=== TASK REQUIREMENTS ===
Use the article on WeWork to answer these short questions.
1. What name was WeWork later given?
2. For which newspaper had Brown and Farrell been tracking the company's evolution?
3. How many pages long was the book in the edition the article's author read?

=== SOURCE DOCUMENT ===
By
Professor G. Sabarinathan1
Ever since its first attempt at an Initial Public Offering (IPO) was dropped, news about the developments at the highly visible co-working space provider, WeWork, later on rechristened as The We Company started tumbling out in the form of numerous press stories. Books were written about its meteoric rise and the equally visible crises it descended into.
This article is based on one such book, The Cult of We – WeWork, Adam Neumann, and the Great Startup Delusion by Eliot Brown and Maureen Farrell2. Both Brown and Farrell had been tracking the evolution of the company for the Wall Street Journal for many years.
The book itself is somewhat on the lengthy side, at 400 plus pages, in the edition I read. Even with less real estate devoted to the not so commendable interests of the founder, Adam Neumann, such as substance abuse on a grand scale, the many residences that he acquired, the various vanities of his wife Rebekah Neumann and so on, the reader can get a sense of the personal lives led by the Neumanns and their hopeless style of managing the enterprise.
Brown and Farrell provide a detailed picture of the many wrong turns that the founders took while growing the enterprise – in terms of strategic direction, pursuing growth in sales at the expense of profitability, the management of people and corporate governance.
The story of WeWork’s evolution is worth knowing in some detail, even if it be boring and all too predictable for those who have read accounts of corporate misgovernance in other enterprises in the past. It is the equivalent of salacious gossip from the world of startups, even if one does not see any object lessons worth learning from it.

=== MATERIAL SUPPLIED ===
DFT results

Task: estimate the r2SCAN meta-GGA result for CGeSi5Sn (space group P222) (-1.5% uniaxial strain along [001]).
Answer: longest Si–X distance (X = first-shell neighbor) 2.365 Å and mean transverse strain ε_trans 0.437 %

Q: What does r2SCAN meta-GGA give for ordered Si2.5Sn1.5C (space group Cm) (at 10 GPa)?
A: The longest Si–X distance (X = first-shell neighbor) is 2.698 Å and the volume change is -9.196 %.

Task: estimate the r2SCAN meta-GGA result for Cu2SiSe3 (space group Cc) (+1.5% biaxial strain in the (010) plane).
Answer: longest Si–X distance (X = first-shell neighbor) 2.435 Å and lattice strain Δd/d0 of the (010) planes -1.053 %

Task: estimate the r2SCAN meta-GGA result for Si2CGe (space group Cm) (+1.5% biaxial strain in the (001) plane).
Answer: longest Si–X distance (X = first-shell neighbor) 2.331 Å and lattice strain Δd/d0 of the (001) planes -0.766 %

Q: What does r²SCAN+D3(BJ) give for copper(II) metasilicate (space group Pmma) (remark: not the ground state)?
A: The longest Si–X distance (X = first-shell neighbor) is 1.663 Å.

Task: estimate the HSE06 hybrid DFT result for FeSi2 (space group Cmce) (+1.5% biaxial strain in the (100) plane).
Answer: longest Si–X distance (X = first-shell neighbor) 2.608 Å and lattice strain Δd/d0 of the (100) planes -0.703 %

Task: estimate the r2SCAN meta-GGA result for Al8SiCN4S2 (space group Amm2) (-4.5% uniaxial strain along [100]).
Answer: longest Si–X distance (X = first-shell neighbor) 2.279 Å and mean transverse strain ε_trans 1.420 %

Task: estimate the r2SCAN meta-GGA result for Ge3SiC2 (space group Imm2).
Answer: longest Si–X distance (X = first-shell neighbor) 2.339 Å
Simulation summary

Formula	Symmetry	System	Functional	c-axis κ_lat at 300 K from first-principles Boltzmann transport (r²SCAN) [W/m-K]
Sm₃AgSiSe₄S₃	No. 173	temperature: 300	r2SCAN+rVV10	1.90
NaCaVO₄	No. 63	temperature: 300	DFT-r2SCAN	3.59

=== TASK SOLUTION ===
1. The We Company
2. The Wall Street Journal
3. 400 plus pages